In States where open carry is not regulated but CC is, those fees will probably be ruled as constitutional, regardless of the cost.
It is the states that ban the open carrying of functional firearms (thanks go to the CA legislature for making this easy), and CC is costly (and that includes not just the actual fee for the permit, but all costs associated with securing the permit) that will be the next big battleground. There are tons of case law on licenses and permits:
“A license is a mere permit to do something that without it would be unlawful.” Littleton v Burgess, 82 P 864, 866, 14 Wyo 173.
“A license is a right granted by some competent authority to do an act which, without such license, would be illegal.” Beard v City of Atlanta 86 SE 2nd 672, 676; 91 Ga. App. 584.
“A licensee is one privileged to enter or remain on land by virtue of the possessor’s consent, whether given by invitation or permission.” Wool v Larner, 26 A 2nd 89, 92, 112 Vt. 431.
“The licensor has the power to prohibit. Since the licensor is in the position to grant a right or permission it logically follows that he has the power to prohibit the act also. Likewise, having the power to prohibit something from being done, it follows as a corollary that power also exists to permit its use.” Taylor v Smith, 140 Va. 217, 235.
“The power to license necessarily includes the power to inhibit unlicensed persons from doing the acts authorized by license. The power to refuse license necessarily gives the power to limit the issuance of licenses.” Ex parte M.T. Dickey, 76 W. Va.576, 585; 85 SE 781.
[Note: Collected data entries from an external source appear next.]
amorphous Sc$_{2}$O$_{3}$-doped SiO$_{2}$ (8.7 mol% Sc$_{2}$O$_{3}$)
functional: an ML model of a learned potential
volumetric mass density: 2.34 g/cm^3

amorphous Se$_{32}$As$_{31}$S$_{20}$Ge$_{17}$
functional: an ML model of a learned potential
volumetric mass density: 3.80 g/cm^3

amorphous As48Ge4Se48
functional: an ML model of a learned potential
volumetric mass density: 4.26 g/cm^3

amorphous SiO$_{2}$-TiO$_{2}$-Ta$_{2}$O$_{5}$ (molar ratio 62.3:28.4:9.3)
functional: an ML model of a learned potential
volumetric mass density: 3.36 g/cm^3

amorphous Sb10Te90
functional: an ML model of a learned potential
volumetric mass density: 6.02 g/cm^3

amorphous Si40Mg37Al15Ta8 oxide
functional: an ML model of a learned potential
volumetric mass density: 3.18 g/cm^3

amorphous S$_{58}$Sb$_{20}$Se$_{13}$As$_{6}$Al$_{3}$
functional: an ML model of a learned potential
volumetric mass density: 3.63 g/cm^3

amorphous La40Si35Ta25 oxide
functional: an ML model of a learned potential
volumetric mass density: 5.49 g/cm^3

amorphous Si$_{0.66}$La$_{0.34}$O$_{1.33}$N$_{0.33}$
functional: an ML model of a learned potential
volumetric mass density: 4.04 g/cm^3

amorphous Ge30Si20Se50
functional: an ML model of a learned potential
volumetric mass density: 3.91 g/cm^3

amorphous As26Sb19Ge7Te40Se8
functional: an ML model of a learned potential
volumetric mass density: 5.44 g/cm^3

amorphous La$_{2}$O$_{3}$-Al$_{2}$O$_{3}$-SiO$_{2}$ (molar ratio 50.4:20.5:29.1)
functional: an ML model of a learned potential
volumetric mass density: 5.03 g/cm^3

“The power to tax the exercise of a privilege is the power to control or suppress its enjoyment... A state may not impose a charge for the enjoyment of a right granted by the federal constitution.” Murdock v. Pennsylvania (1943) 319 U.S. 262.
Without more, States licensing/permitting schemes are going to be restricted, where only one form of carry is allowed and that is regulated by the State.